### REQUIRED ACTION
According to the observability text below, what does a sustained segment-shipping backlog mean? Please answer in one sentence.

### SELECTED PASSAGE
· · · · ·

Observability

Memoturn’s operability contract is a small set of latency SLOs plus one queue-depth signal (segment-shipping backlog). This page lists the targets, what the deployment ships to watch them, and the measured numbers behind them.

SLO targets

The targets the architecture is designed and dashboarded against:

SLO	Target
provision latency p50	< 100 ms (target ~10 ms)
cold-wake p50 / p99 (≤16 MB)	< 200 ms / < 1 s
hot KV read p50	< 1 ms
SQL / document write p50	< 5 ms
branch create/rewind p50	< 50 ms
replication lag p99 (in-region)	< 1 s
lease failover (kill → writes resume)	< 15 s
segment-shipping backlog	~0 sustained

Segment-shipping backlog is the one to alarm on: sustained backlog means object storage is not keeping up, which widens the Standard-durability RPO window (see Architecture). Durable-mode writes — MEMOTURN_DURABILITY=durable, or the per-request Memoturn-Durability header — are immune to backlog by construction: they ack only after the ship completes.

What the deployment ships

The Helm deployment design includes an optional observability subchart: kube-prometheus-stack, an OpenTelemetry collector, and Grafana dashboards with the SLO panel above. The current prototype chart ships the data plane and MinIO; the observability subchart lands with the full cell (gateway, control API, etcd) — see Deployment and the Roadmap.

Available today on every node:

Structured logs via tracing, filtered with RUST_LOG (default memoturnd=info,memoturn_api=info,memoturn_replication=info).
/healthz — the readiness probe the chart wires up.
txid on every read response — replication lag is directly observable from the client side by comparing writer and replica txids (see Consistency).
Request-surface guardrails — body cap (413), request timeout, global concurrency cap, a control-endpoint rate limit (429), and a per-database write-queue cap (429 + Retry-After), all tunable per node — see Configuration.
Write-pressure logs — a database whose write queue is backing up (or shedding) gets a per-database write pressure warning every 30 s with queue depth, sheds, and the group-commit coalescing factor — see Scaling.

· · · · ·

### SOURCE MATERIAL

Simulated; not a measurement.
{"formula": "Ba3Si4P6", "space_group": "P2_1/m", "property": "orbital make-up of the electronic states", "method": {"name": "r²SCAN, with Löwdin's projections of the states", "program": "our DFT code", "known_error": "In our tests on 61 crystals, our DFT code and VASP agreed within 0.05 eV on a centre and 1 point on a share nine times in ten, but another choice of orbitals often changes a share by 10 to 60% of itself, and typically moves a centre by 0.1 eV, or by 0.3 for an early metal's d and 0.7 for a metal's p."}, "notes": ["Our DFT code projects the states on free atoms' orbitals, made orthogonal by Löwdin's method, and our own script averages over energy, so counts and shares are approximate.", "A shell's centre is the mean energy of the middle 80% of its filled states, over all its element's atoms, and its marks are the means around their 10% and 90% points. Its count includes its share of the bonds, so a formally empty shell has one too.", "Energies are from the valence-band top, and states are counted down to −17 eV. A shell may have gaps between its marks, so its centre is a mean and needn't be a level. Weight in a distant band can pull a mark far out, and the centre too.", "The shares of the highest filled and the lowest empty state are means over any states that are degenerate with them. Those within 0.3 eV can differ, since a flatter band nearby can outweigh that state.", "The rest of the states lies in shells that aren't named, such as most elements' outer s, or in no orbital, as between the atoms. Most metals' empty p shells aren't projected on, so their neighbours' counts and shares take in part of that weight.", "The empty d shell of Ba is projected on for the shares, and not for the counts.", "The d shell of Ba is wide enough to take in part of the neighbours' states, so its weight in the filled states can be too high.", "These states are calculated without spin–orbit coupling, which would split Ba 5p."], "structure": {"cell": {"a": 7.549, "b": 7.334, "c": 11.596, "beta": 99.35}, "sites": [["Ba", "2e", 0.0016, 0.25, 0.0065], ["Ba", "2e", 0.4123, 0.25, 0.6478], ["Ba", "2e", 0.9084, 0.25, 0.6373], ["Si", "2e", 0.3229, 0.25, 0.2974], ["Si", "2e", 0.8261, 0.25, 0.2973], ["Si", "4f", 0.4773, 0.5786, 0.9098], ["P", "2e", 0.1035, 0.25, 0.4129], ["P", "2e", 0.6032, 0.25, 0.4133], ["P", "4f", 0.2025, 0.5021, 0.8177], ["P", "4f", 0.2938, 0.0023, 0.1823]], "relaxed_in": "r²SCAN", "starting_structure": "a measured one from the Crystallography Open Database"}, "values": {"filled_shells": {"Ba 5p": {"electrons_per_atom": 6.0, "centre_eV": -13.42, "lower_mark_eV": -14.0, "upper_mark_eV": -12.4}, "Si 3p": {"electrons_per_atom": 2.5, "centre_eV": null, "lower_mark_eV": null, "upper_mark_eV": -1.7}, "P 3p": {"electrons_per_atom": 4.2, "centre_eV": -2.46, "lower_mark_eV": -6.3, "upper_mark_eV": -0.8}}, "shares_within_0.3_eV_of_the_valence_band_top_percent": {"P 3p": 88, "Ba 5d": 5, "Si 3p": 3, "the rest": 4}, "shares_within_0.3_eV_of_the_conduction_band_bottom_percent": {"Ba 5d": 44, "Si 3p": 20, "P 3p": 13, "the rest": 24}, "shares_of_the_highest_filled_state_percent": {"P 3p": 91, "Si 3p": 5, "the rest": 5}, "shares_of_the_lowest_empty_state_percent": {"Ba 5d": 52, "Si 3p": 17, "P 3p": 10, "the rest": 21}}, "ground_state": {"method": "r²SCAN", "program": "our DFT code", "energy_above_hull_meV_per_atom": 0, "magnetic_order": "none"}, "notes_on_the_results": {"notes": ["Part of Si 3p lies far down, among the s bands, which pull its lower mark down to −10.8 eV, and can pull its centre too, which comes out at −4.94 eV, so neither is given as a value.", "The highest energy at which Ba 5p holds most of the states is −12.74 eV, with no empty range between that and the next filled states.", "The remaining notes are on the crystal's structure and ground state.", "At its size, the gap in r²SCAN is typically 20 to 40% too narrow, by our tests, and can be under half the real one."]}, "run_times": {"this_property": ["Our DFT code, r²SCAN single point with density of states, 2 runs (26 atoms, 48 k-points, 320-point k-mesh for the density of states): 59 to 61 s each on 16 vCPUs (AMD EPYC).", "Of these, the runs added for the analysis of the shells used 16 vCPU-minutes.", "Of these, the runs added for the analysis of the band edges used 16 vCPU-minutes."]}}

· · · · ·

### SOLUTION TO THIS EXERCISE
Object storage is not keeping up, which widens the Standard-durability RPO window.